> _Assignment A_
Which four things does the text on work practices in Nigeria say the federal civil service lacked 30 years ago? List them all.
> _Assignment B_
Using the text on work practices in Nigeria, answer these questions, marking each answer in the same way.
(i) How many years did the writer work in the federal civil service?
(ii) What were the civil service examinations designed to do?
(iii) Of whom are the most successful invited consultants the equivalent?
> _Assignment C_
Does each statement agree with the text on work practices in Nigeria? Reply yes or no to each, quoting the words that decide it.
(i) The writer spent about ten years working in Nigeria's organised private sector.
(ii) The writer thinks that debates on raising Nigeria's productivity lean towards overrating what private sector practices add.
(iii) After the retreats, the business faithful give up their old rituals.

> _Excerpt to read_

==============================

Reflecting on my approximately thirty years of work in the organised private sector in Nigeria, one thing that is clear is how so like my previous seven years of work in the federal civil service the former was. Yes, 30 years ago, there were no senior staff retreats or strategy sessions in the federal civil service – the Buhari administration made it a thing where one of our big consulting outfits (we will return to this theme) regularly awarded it outrageous performance scores. Neither were there personnel who had clearly defined key performance indicators (KPIs) attached to their job functions. Nor was any civil servant’s pay tied to these measures of performance. Career fast-tracks for high-octane staff were unheard of. Because of this, certain “bad belle-types” continue to argue that much of the lingering underperformance of our public sector, is the consequence of these deficiencies. What is measured, is what gets done, remember? On the upside, the civil service had those examinations designed to pick over performers from middling staff as they progressed up the work ladder.
Still, I think the dominant inclination in the debates around how to raise Nigeria’s productivity is to estimate too highly the value-addition from the many sacraments that we use to distinguish work practices in the private sector from those in the public one. Take the regular strategy/management retreats, for one. I am the first to admit that these have the cadences of an evangelical Christian revival crusade to them. The most successful of the invited consultants are the equivalent of the churches’ “men of God” – imaginative, divinatory, and Mosaic when you include the tablets of mission-speak that they are duty-bound to leave behind. Nonetheless, quarter-on-quarter, after these performances, the business faithful return to their places of worship, enact the same rituals with as much intensity, and then religiously mourn their business’ continuing loss of market share and its share price’s surrender of market confidence.

==============================

> _Supplied information_
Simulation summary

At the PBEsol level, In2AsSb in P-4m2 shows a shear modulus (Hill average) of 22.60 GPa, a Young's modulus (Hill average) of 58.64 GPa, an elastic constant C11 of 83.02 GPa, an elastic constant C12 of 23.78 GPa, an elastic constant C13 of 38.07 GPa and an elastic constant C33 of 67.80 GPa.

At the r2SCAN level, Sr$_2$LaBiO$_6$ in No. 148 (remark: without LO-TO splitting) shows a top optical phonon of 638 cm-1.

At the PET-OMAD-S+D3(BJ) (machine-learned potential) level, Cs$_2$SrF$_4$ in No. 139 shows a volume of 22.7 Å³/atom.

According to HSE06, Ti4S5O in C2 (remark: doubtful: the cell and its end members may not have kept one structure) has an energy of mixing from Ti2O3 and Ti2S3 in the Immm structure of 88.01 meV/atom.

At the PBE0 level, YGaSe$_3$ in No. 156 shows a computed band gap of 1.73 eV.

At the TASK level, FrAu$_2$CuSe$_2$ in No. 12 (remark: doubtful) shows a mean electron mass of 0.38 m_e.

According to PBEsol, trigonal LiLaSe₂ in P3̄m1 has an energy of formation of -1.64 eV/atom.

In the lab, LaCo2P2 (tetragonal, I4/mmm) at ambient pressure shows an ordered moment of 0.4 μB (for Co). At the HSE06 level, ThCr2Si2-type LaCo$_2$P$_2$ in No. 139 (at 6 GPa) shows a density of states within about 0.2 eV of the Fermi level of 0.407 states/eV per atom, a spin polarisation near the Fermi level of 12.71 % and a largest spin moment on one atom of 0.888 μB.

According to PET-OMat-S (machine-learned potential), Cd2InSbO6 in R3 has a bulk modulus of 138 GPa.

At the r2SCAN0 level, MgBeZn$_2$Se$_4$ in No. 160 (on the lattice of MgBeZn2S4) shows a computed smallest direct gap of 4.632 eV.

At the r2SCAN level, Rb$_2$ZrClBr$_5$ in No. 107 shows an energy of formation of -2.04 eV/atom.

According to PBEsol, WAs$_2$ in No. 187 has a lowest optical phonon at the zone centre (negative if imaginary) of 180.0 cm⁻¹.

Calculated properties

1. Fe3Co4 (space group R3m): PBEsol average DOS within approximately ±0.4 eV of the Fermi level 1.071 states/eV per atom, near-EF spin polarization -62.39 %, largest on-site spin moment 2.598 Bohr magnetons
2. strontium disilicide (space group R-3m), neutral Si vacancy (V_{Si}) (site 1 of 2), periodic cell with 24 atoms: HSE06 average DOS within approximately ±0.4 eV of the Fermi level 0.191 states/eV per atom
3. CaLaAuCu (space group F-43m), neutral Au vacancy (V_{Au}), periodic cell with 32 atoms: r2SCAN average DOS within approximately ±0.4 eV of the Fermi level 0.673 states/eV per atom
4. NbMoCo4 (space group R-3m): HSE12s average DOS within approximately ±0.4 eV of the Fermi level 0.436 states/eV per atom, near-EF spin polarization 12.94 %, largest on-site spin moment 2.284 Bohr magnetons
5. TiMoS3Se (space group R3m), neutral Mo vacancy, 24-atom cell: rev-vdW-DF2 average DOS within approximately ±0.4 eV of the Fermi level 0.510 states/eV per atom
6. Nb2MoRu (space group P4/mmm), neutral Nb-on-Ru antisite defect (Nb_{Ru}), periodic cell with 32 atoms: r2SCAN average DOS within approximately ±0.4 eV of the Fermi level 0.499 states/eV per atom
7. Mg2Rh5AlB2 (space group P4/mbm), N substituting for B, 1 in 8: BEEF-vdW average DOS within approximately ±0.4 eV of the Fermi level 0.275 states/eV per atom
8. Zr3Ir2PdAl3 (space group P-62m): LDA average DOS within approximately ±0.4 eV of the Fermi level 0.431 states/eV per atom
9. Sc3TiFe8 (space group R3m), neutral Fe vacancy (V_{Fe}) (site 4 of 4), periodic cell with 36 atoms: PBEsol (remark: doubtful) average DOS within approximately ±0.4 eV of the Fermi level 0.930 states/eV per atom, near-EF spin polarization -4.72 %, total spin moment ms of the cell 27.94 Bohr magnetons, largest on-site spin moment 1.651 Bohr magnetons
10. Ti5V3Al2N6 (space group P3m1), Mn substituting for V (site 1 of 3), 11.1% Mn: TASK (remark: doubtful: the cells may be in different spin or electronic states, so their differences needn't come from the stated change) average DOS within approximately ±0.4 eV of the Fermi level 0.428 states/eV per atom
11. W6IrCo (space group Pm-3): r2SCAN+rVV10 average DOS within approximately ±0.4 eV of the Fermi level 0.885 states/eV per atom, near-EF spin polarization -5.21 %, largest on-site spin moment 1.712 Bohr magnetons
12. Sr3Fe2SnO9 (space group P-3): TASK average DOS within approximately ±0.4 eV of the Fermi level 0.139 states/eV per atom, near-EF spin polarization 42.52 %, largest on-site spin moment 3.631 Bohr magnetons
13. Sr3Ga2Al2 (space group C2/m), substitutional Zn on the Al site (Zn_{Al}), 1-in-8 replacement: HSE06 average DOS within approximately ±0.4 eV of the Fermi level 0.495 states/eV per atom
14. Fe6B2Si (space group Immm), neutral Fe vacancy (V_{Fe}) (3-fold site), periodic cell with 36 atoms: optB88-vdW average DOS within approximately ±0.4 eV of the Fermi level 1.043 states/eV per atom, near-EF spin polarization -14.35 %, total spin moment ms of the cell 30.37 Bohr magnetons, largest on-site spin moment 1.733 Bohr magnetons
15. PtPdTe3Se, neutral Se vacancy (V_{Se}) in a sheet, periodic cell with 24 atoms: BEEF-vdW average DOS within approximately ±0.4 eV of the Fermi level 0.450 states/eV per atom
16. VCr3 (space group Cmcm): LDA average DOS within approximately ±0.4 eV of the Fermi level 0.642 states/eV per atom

==============================

> _Task response A_
- Senior staff retreats or strategy sessions
- Personnel who had clearly defined key performance indicators (KPIs) attached to their job functions
- Civil servants' pay tied to these measures of performance
- Career fast-tracks for high-octane staff

> _Task response B_
(i) Seven years.
(ii) To pick over performers from middling staff as they progressed up the work ladder.
(iii) The churches' "men of God".

> _Task response C_
(i) No: "my approximately thirty years of work in the organised private sector in Nigeria"
(ii) Yes: "the dominant inclination in the debates around how to raise Nigeria’s productivity is to estimate too highly the value-addition from the many sacraments that we use to distinguish work practices in the private sector from those in the public one"
(iii) No: "enact the same rituals with as much intensity"